* WORK INSTRUCTION:
Of the records that follow, copy only the lines from the line containing "Ti2Zr2Te7Se, 2D slab" to the line containing "orthorhombic MoSeTe (space", both included, exactly as written.

^^^^^^^^^^^^^^^^

With mTASK, we obtain for half-Heusler YPtSb (at the r²SCAN equilibrium geometry) a calculated band gap of 0.54 eV. As measured, it has a band gap of 0.16 eV (high-temperature resistivity).
Calculations on triclinic Ba2B10O17 [P-1] (at the r²SCAN equilibrium geometry) with PBEsol with ACBN0's U's yield a calculated band gap of 7.96 eV.
With r2SCANh, we obtain for cubic Cs2SnI6 [Fm-3m] (geometry from r2SCAN plus rVV10 nonlocal correlation) a calculated band gap of 0.80 eV.
With DFT-PBE, we obtain for NbF5 [C2/m] (remark: it relaxed far from the starting structure) a calculated band gap of 4.95 eV.
With HSEsol, we obtain for LuFe2O4 [R-3m] a calculated band gap of 1.43 eV. In the lab, it shows a band gap of 0.5 eV (optical spectroscopy).
Calculations on tetragonal PdSe [P42/mbc] with vdW-DF2 yield a calculated band gap of 0.12 eV. Experimentally, PdSe (P42/m) has a band gap of 0.2 eV (thermal gap).
Calculations on calciotantite (CaTa4O11) with r2SCAN0 yield a calculated band gap of 6.28 eV. Experimentally, it has a band gap of 4.4 eV (powder).
With PBE0, we obtain for orthorhombic Pb2(VO)3(SeO3)5 [Pnma] (using the r2SCAN+U-optimized structure) a calculated band gap of 4.67 eV. As measured, Pb2(VO)3(SeO3)5 (orthorhombic) has a band gap of 3.14 eV.
Calculations on monoclinic Cu2GeS3 [Cc] (on the r2SCAN structure) with HSE06 with spin-orbit coupling yield a calculated band gap of 1.19 eV. As measured, it has a band gap of 1.65 eV (powder, 295 K, quantum-efficiency edge).
With CAM-B3LYP, we obtain for beta-AgI (geometry from r2SCAN plus rVV10 nonlocal correlation) a calculated band gap of 5.13 eV. In the lab, AgI (P63mc) shows a band gap of 2.8 eV (wurtzite, 300 K).
With HSE06, corrected for spin-orbit coupling, we obtain for monoclinic Bi3O4Cl [C2/c] a calculated band gap of 3.44 eV. In the lab, it shows an optical gap of 2.79 eV (at an unstated temperature, on a powder).
With G₀W₀@PBE, we obtain for Cs2AgBiBr6 [Fm-3m] (on the r2SCAN+rVV10 structure) a calculated band gap of 2.43 eV. Experimentally, it has a band gap of 2.19 eV (double perovskite, earlier high-pressure experiment).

TiAl4 (I4/m) by mBEEF => density of states within about 0.2 eV of the Fermi level 0.605 states/eV per atom
TmMn$_2$Ge$_2$ (I4/mmm), (110) in-plane biaxial strain of -1.5% by HSE06 => density of states within about 0.2 eV of the Fermi level 0.327 states/eV per atom, spin polarisation near the Fermi level -15.25 %, largest spin moment on one atom 3.514 μB [lab value: unstrained TmMn2Ge2 (I4/mmm): ordered moment 6.63 μB (polycrystal, for Tm, 2 K, neutron powder diffraction)]
Ca2Pd6Ga (C2/m), -2% uniaxial strain along [100] by PBEsol => density of states within about 0.2 eV of the Fermi level 0.383 states/eV per atom, energy relative to the unstrained cell 2.615 meV/atom, uniaxial stress, positive in tension -2.397 GPa
NbRh$_3$ (P6$_3$/mmc) by HISS+SOC => density of states within about 0.2 eV of the Fermi level 0.447 states/eV per atom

Computed values

Task: estimate the DFT-r2SCAN result for Gd7TmGa8O24 in Cm (remark: 4f moments left out; the magnetic order is undecided).
Answer: maximum local magnetic moment 6.86 μB, J_s 0.18 T and energetic preference for ferromagnetism over the lowest-lying alternative ordering -2 meV per magnetic atom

DFT results

A Zn substitutional on In (next to 1 Cl and 5 I) in ordered InCl$_{0.25}$I$_{0.75}$ (Cmmm) (site fraction 1/16) was studied in DFT (PBEsol) (remark: doubtful), where its theoretical widest band gap in the vicinity of the Fermi level equals 0.444 eV.
the BaZrNb$_{2}$O$_{8}$ (10$\bar{1}$0) surface (P$\bar{3}$m1) (5.1 Å thin film) was studied in r2SCAN meta-GGA, where its electron affinity (EA) equals 4.84 eV.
Simulation summary

trigonal hafnium zirconium niobium nitride (Hf₂ZrNb₃N₆) (P3m1), +2% biaxial strain parallel to (0001)
functional: DFT (LDA)
length of lattice vector a: 3.195 Å
unit-cell edge length c: 14.98 Å
ρ_calc: 10.17 g/cc
mean nearest-neighbour distance: 2.215 Å
minimum first-shell distance around Hf: 2.215 Å
longest Hf bond length in the first coordination shell: 2.235 Å

cubic MgFe₁₂Cd₁₂Al₄ intermetallic (I-43m)
functional: DFT (PBE)
length of lattice vector a: 9.876 Å

tetragonal hafnium zirconium oxide (Hf₃ZrO₈) (I-42m), +2% strain applied along the [001] axis
functional: DFT (PBEsol)
length of lattice vector a: 5.025 Å
unit-cell edge length c: 10.49 Å
ρ_calc: 9.461 g/cc
mean nearest-neighbour distance: 2.050 Å
minimum first-shell distance around Hf: 2.045 Å
longest Hf bond length in the first coordination shell: 2.051 Å

orthorhombic silver indium antimonide (Ag₅In₃Sb₄) (Pmm2), -1.6% biaxial strain parallel to (001)
functional: DFT (PBEsol)
length of lattice vector a: 4.050 Å
unit-cell edge length b: 4.075 Å
unit-cell edge length c: 16.38 Å
ρ_calc: 8.421 g/cc
mean nearest-neighbour distance: 2.927 Å
minimum first-shell distance around Ag: 2.873 Å

orthorhombic niobium nickel germanide (NbNiGe) (Pnma)
functional: DFT (PBE)
length of lattice vector a: 6.331 Å
unit-cell edge length b: 3.785 Å
unit-cell edge length c: 7.240 Å

orthorhombic titanium ruthenium silicide (TiRuSi) (Pnma)
functional: DFT (PBE)
length of lattice vector a: 6.101 Å
unit-cell edge length b: 3.958 Å
unit-cell edge length c: 7.242 Å
ρ_calc: 6.724 g/cc
mean nearest-neighbour distance: 2.499 Å
minimum first-shell distance around Ti: 2.706 Å

orthorhombic indium chromium iron oxide (In₂CrFe₃O₉) (Ama2)
functional: PBE+U
length of lattice vector a: 12.22 Å
unit-cell edge length b: 5.772 Å
unit-cell edge length c: 10.01 Å

triclinic Al₂N₄NbO₂Ta (P1), -1% biaxial strain parallel to (001)
functional: DFT (PBE)
length of lattice vector a: 5.397 Å
unit-cell edge length b: 5.775 Å
unit-cell edge length c: 5.886 Å
ρ_calc: 4.213 g/cc
mean nearest-neighbour distance: 1.832 Å
minimum first-shell distance around Al: 1.767 Å

CdI2-type HfS₂, +1% biaxial strain parallel to (0001)
functional: PBE+D3(BJ)
length of lattice vector a: 3.641 Å
unit-cell edge length c: 5.723 Å
ρ_calc: 6.131 g/cc
mean nearest-neighbour distance: 2.549 Å
minimum first-shell distance around Hf: 2.549 Å
longest Hf bond length in the first coordination shell: 2.549 Å
observed: unstrained HfS2 (hexagonal, P-3m1): density = 6.03 g/cm³ (theoretical density); unstrained HfS2 (octahedral coordination, P-3m1): a = 3.635, c = 5.837 Å

trigonal titanium niobium aluminum carbide (Ti₃Nb₃Al₂C₄) (P-3m1), +1% biaxial strain parallel to (0001)
functional: DFT (PBEsol)
length of lattice vector a: 3.114 Å
unit-cell edge length c: 18.51 Å
ρ_calc: 5.601 g/cc
mean nearest-neighbour distance: 2.254 Å
minimum first-shell distance around Ti: 2.085 Å
longest Ti bond length in the first coordination shell: 2.191 Å

hexagonal zirconium molybdenum nitride (ZrMoN₂) (P-6m2)
functional: DFT (PBEsol)
length of lattice vector a: 2.937 Å
unit-cell edge length c: 5.821 Å
ρ_calc: 8.217 g/cc
mean nearest-neighbour distance: 2.190 Å
minimum first-shell distance around Zr: 2.332 Å
longest Zr bond length in the first coordination shell: 2.332 Å

rhombohedral C₄Hf₃NSc₂ (R3m)
functional: DFT (PBEsol)
length of lattice vector a: 3.240 Å
unit-cell edge length c: 39.89 Å
ρ_calc: 9.442 g/cc
mean nearest-neighbour distance: 2.280 Å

Cu2InAlS4 in P-3m1 by WC -> computed smallest direct gap 1.172 eV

Simulation summary

orthorhombic bismuth selenide (space group #62) | vdW-DF2 (remark: doubtful: it includes the strain energy of another functional's geometry) | energy of formation: -0.32 eV/atom; vs measured: Bi2Se3 (R-3m): formation enthalpy = -33.9 kcal/mol, or -0.294 eV/atom (298 K, free-energy function of solid estimated, Knudsen effusion)
Ti2Zr2Te7Se, 2D slab | r²SCAN (remark: doubtful: it includes the strain energy of another functional's geometry) | energy of formation: -0.96 eV/atom
orthorhombic IrCoMn2Si2 (space group #26) | LDA | energy of formation: -0.41 eV/atom
tetragonal Sn4KCsCl10 (space group #97) | PBE | energy of formation: -1.32 eV/atom
Hg4ZnSeTe4 (space group R3m) | LDA (remark: doubtful: it includes the strain energy of another functional's geometry) | energy of formation: -0.19 eV/atom
rhombohedral Ga2O3 (gallium oxide) (space group #148) | optB88-vdW (remark: doubtful: it includes the strain energy of another functional's geometry) | energy of formation: -2.00 eV/atom; vs measured: Ga2O3 (C2/m): formation enthalpy = -1090 kJ/mol
monoclinic Ru2IrWO8 (space group #10) | PBE | energy of formation: -1.22 eV/atom
hexagonal FeTe (space group P63/mmc) | MACE-MPA-0 (machine-learned potential) | energy of formation: 0.04 eV/atom
orthorhombic ordered Ge0.75Si0.25 (space group #31) | PET-MAD-S 1.6 (machine-learned potential) | energy of formation: 0.02 eV/atom
orthorhombic MoSeTe (space group #31) | PET-MAD-S 1.6+D3(BJ) (machine-learned potential) | energy of formation: -0.45 eV/atom
monoclinic Rh2CoIr3HfAs4 (space group #6) | r²SCAN (remark: doubtful: it includes the strain energy of another functional's geometry) | energy of formation: -0.35 eV/atom
1T-titanium diselenide (space group #164) | PET-OMat-S (machine-learned potential) (remark: doubtful: it includes the strain energy of another functional's geometry) | energy of formation: -1.08 eV/atom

^^^^^^^^^^^^^^^^

* RESULT OF THE EXERCISE:
Ti2Zr2Te7Se, 2D slab | r²SCAN (remark: doubtful: it includes the strain energy of another functional's geometry) | energy of formation: -0.96 eV/atom
orthorhombic IrCoMn2Si2 (space group #26) | LDA | energy of formation: -0.41 eV/atom
tetragonal Sn4KCsCl10 (space group #97) | PBE | energy of formation: -1.32 eV/atom
Hg4ZnSeTe4 (space group R3m) | LDA (remark: doubtful: it includes the strain energy of another functional's geometry) | energy of formation: -0.19 eV/atom
rhombohedral Ga2O3 (gallium oxide) (space group #148) | optB88-vdW (remark: doubtful: it includes the strain energy of another functional's geometry) | energy of formation: -2.00 eV/atom; vs measured: Ga2O3 (C2/m): formation enthalpy = -1090 kJ/mol
monoclinic Ru2IrWO8 (space group #10) | PBE | energy of formation: -1.22 eV/atom
hexagonal FeTe (space group P63/mmc) | MACE-MPA-0 (machine-learned potential) | energy of formation: 0.04 eV/atom
orthorhombic ordered Ge0.75Si0.25 (space group #31) | PET-MAD-S 1.6 (machine-learned potential) | energy of formation: 0.02 eV/atom
orthorhombic MoSeTe (space group #31) | PET-MAD-S 1.6+D3(BJ) (machine-learned potential) | energy of formation: -0.45 eV/atom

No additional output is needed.